Assuming that each infinite binary string represents a unique real number in that interval (there's one exception I know of), then let's consider the cardinality of the set of all infinite binary strings. From what I know, this cardinality is uncountable - it has the same size as the set of all real numbers. Hence, there's a correspondence between these strings/sums and every real number in the interval $[-1,1]$. For any real number, there exists a string - no matter how patternless it seems - that tells our hiker how to reach that number.
Intuitively, the rational numbers consist of the strings which become periodic after some position, and the irrational numbers consist of the aperiodic strings. Just for fun here are some approximate values for some fractions in this unusual number system...
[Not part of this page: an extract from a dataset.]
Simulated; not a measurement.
{"formula": "Ba7Pt3", "space_group": "P6_3mc", "property": "orbital make-up of the electronic states", "method": {"name": "r²SCAN, with Löwdin's projections of the states", "program": "our DFT code", "known_error": "In our tests on 61 crystals, our DFT code and VASP agreed within 0.05 eV on a centre and 1 point on a share nine times in ten, but another choice of orbitals often changes a share by 10 to 60% of itself, and typically moves a centre by 0.1 eV, or by 0.3 for an early metal's d and 0.7 for a metal's p."}, "notes": ["Our DFT code projects the states on free atoms' orbitals, made orthogonal by Löwdin's method, and our own script averages over energy, so counts and shares are approximate.", "A shell's centre is the mean energy of the middle 80% of its filled states, over all its element's atoms, and its marks are the means around their 10% and 90% points. Its count includes its share of the bonds, so a formally empty shell has one too.", "Energies are from the Fermi level, and states are counted down to −12 eV, or −17 for Ba 5p. A shell may have gaps between its marks, so its centre is a mean and needn't be a level. Weight in a distant band can pull a mark far out, and the centre too.", "Densities of states are of both spins, and are converged to about 5%, except beside narrow peaks and in dips. Those at the Fermi level are averaged over about 0.1 eV, so beside a steep edge they take in its tail.", "The rest of the states lies in shells that aren't named, such as most elements' outer s, or in no orbital, as between the atoms. Most metals' empty p shells aren't projected on, so their neighbours' counts and shares take in part of that weight.", "The empty d shell of Ba is projected on for the shares, and not for the counts.", "The d shell of Ba is wide enough to take in part of the neighbours' states, so its weight at the Fermi level can be too high.", "These states are calculated without spin–orbit coupling, which would split Ba 5p and Pt 5d."], "caution": "The crystal's structure or ground state is in some doubt; see the notes after the results.", "structure": {"cell": {"a": 11.172, "c": 7.453}, "sites": [["Ba", "2b", "1/3", "2/3", 0], ["Ba", "6c", 0.1239, 0.8761, 0.221], ["Ba", "6c", 0.4595, 0.5405, 0.5648], ["Pt", "6c", 0.1895, 0.8105, 0.8141]], "relaxed_in": "r²SCAN", "starting_structure": "a calculated one from the Open Quantum Materials Database"}, "values": {"filled_shells": {"Ba 5p": {"electrons_per_atom": 6.0, "centre_eV": -14.27, "lower_mark_eV": -14.7, "upper_mark_eV": -13.9}, "Pt 5d": {"electrons_per_atom": 9.5, "centre_eV": -2.79, "lower_mark_eV": -3.0, "upper_mark_eV": -2.6}}, "states_at_the_fermi_level_per_eV_per_atom": 0.65, "mean_states_per_eV_per_atom_in_ranges_from_the_fermi_level": {"−1.5 to 0 eV": 0.53, "−0.3 to 0 eV": 0.74, "0 to 0.3 eV": 0.72, "0 to 1.5 eV": 1.2}, "shares_at_the_fermi_level_percent": {"Ba 5d": 71, "Pt 5d": 4, "the rest": 25}, "states_at_the_fermi_level_per_eV_per_atom_of_its_element": {"Ba 5d": 0.65, "Pt 5d": 0.089}}, "ground_state": {"method": "r²SCAN", "program": "our DFT code", "energy_above_hull_meV_per_atom": 64, "magnetic_order": "ferromagnetic", "kind_of_order_is_decided_in_this_method": false}, "notes_on_the_results": {"notes": ["Within 1.5 eV of the Fermi level the density of states, per eV and atom and averaged over about 0.1 eV, is highest (1.60) at +1.35 eV. Unaveraged, it is under 0.002, as in a gap or a very light band, from about −2.51 to −1.31 eV.", "The remaining notes are on the crystal's structure and ground state.", "Another structure of this formula, one built by analogy with a form of Sr₇Pt₃, in space group Pnma, lies 12 meV per atom below the crystal.", "The magnetic order is undecided, since no order with opposed spins was tried. DFT often gives a metal weak moments that the real one lacks, so this one's may not be real."]}, "run_times": {"this_property": ["Our DFT code, r²SCAN single point with density of states, 2 runs (20 atoms, 80 k-points, 441-point k-mesh for the density of states, spin-polarised): 2.5 to 6.8 min each on 16 vCPUs.", "Of these, the runs added for the analysis of the shells (methods run: r²SCAN) used 41 vCPU-minutes.", "Of these, the runs added for the analysis of the Fermi level (methods run: r²SCAN) used 1.8 vCPU-hours.", "A calculation may also rest on runs that weren't added for it."]}}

$$1/e \approx 01010000$$ $$\ln(2) \approx 00100111$$ $$1/5 \approx 01100110$$ The approximations aren't really the best, but that's a different problem entirely. With infinite resources, we can always get where we want.
Zero has two representations $$0 = 0\bar{1} = 1\bar{0}$$ Either move right once then move left forever, or move left once then move right forever.
This post is getting too long so I'll quickly summarise my second proof attempt.
Algorithmic Proof
Let $r$ be the real number we're trying to converge to. $p$ is the partial sum. Initialise $p$ as $0$.
At any step in the computation, compare $p_n$ and $r$. If $p_n<r$, then $p_{n+1}=p_n+(1/2)^n$. If $p_n>r$ then $p_{n+1}=p_n-(1/2)^n$.
If $p_n=r$ then $p_{n+1} = p_n+0$ where $0$ means either $(1/2)^n-\sum_{i>n}{(1/2)^i}$ or $-(1/2)^n+\sum_{i>n}{(1/2)^i}$. In practice we'd just stop the process.
In any case the distance $d_k = |{r-p_k}|$ seems to obey either of two relations... $$d_{n+1} < d_n$$ $$d_{n+1} \leq (1/2)^{n+1}$$ The steps are tedious and convoluted and I'm not even sure if the first relation reveals much but I'll elaborate if you want.
What do you think?
Your first proof looks good to me.
To see that all such sums actually converge and cover everything – which you mention as having not been done – you can invoke the "nested interval theorem" or one of its equivalent axioms. You can find a discussion of this theorem (as an axiom; sometimes it's referred to as a property) on the wikipage here. This would be how one formally proves that the sequences in your first proof do, in fact, converge. (There's not a need to prove anything about cardinality; you have given a sufficient description of the real numbers in terms of their infinite expansions.)
You can find other, perhaps pertinent information by reading about the "Heine-Borel Theorem," which ends up being quite similar to the question you're asking here; for an MSE answer in this direction, see e.g. the post here.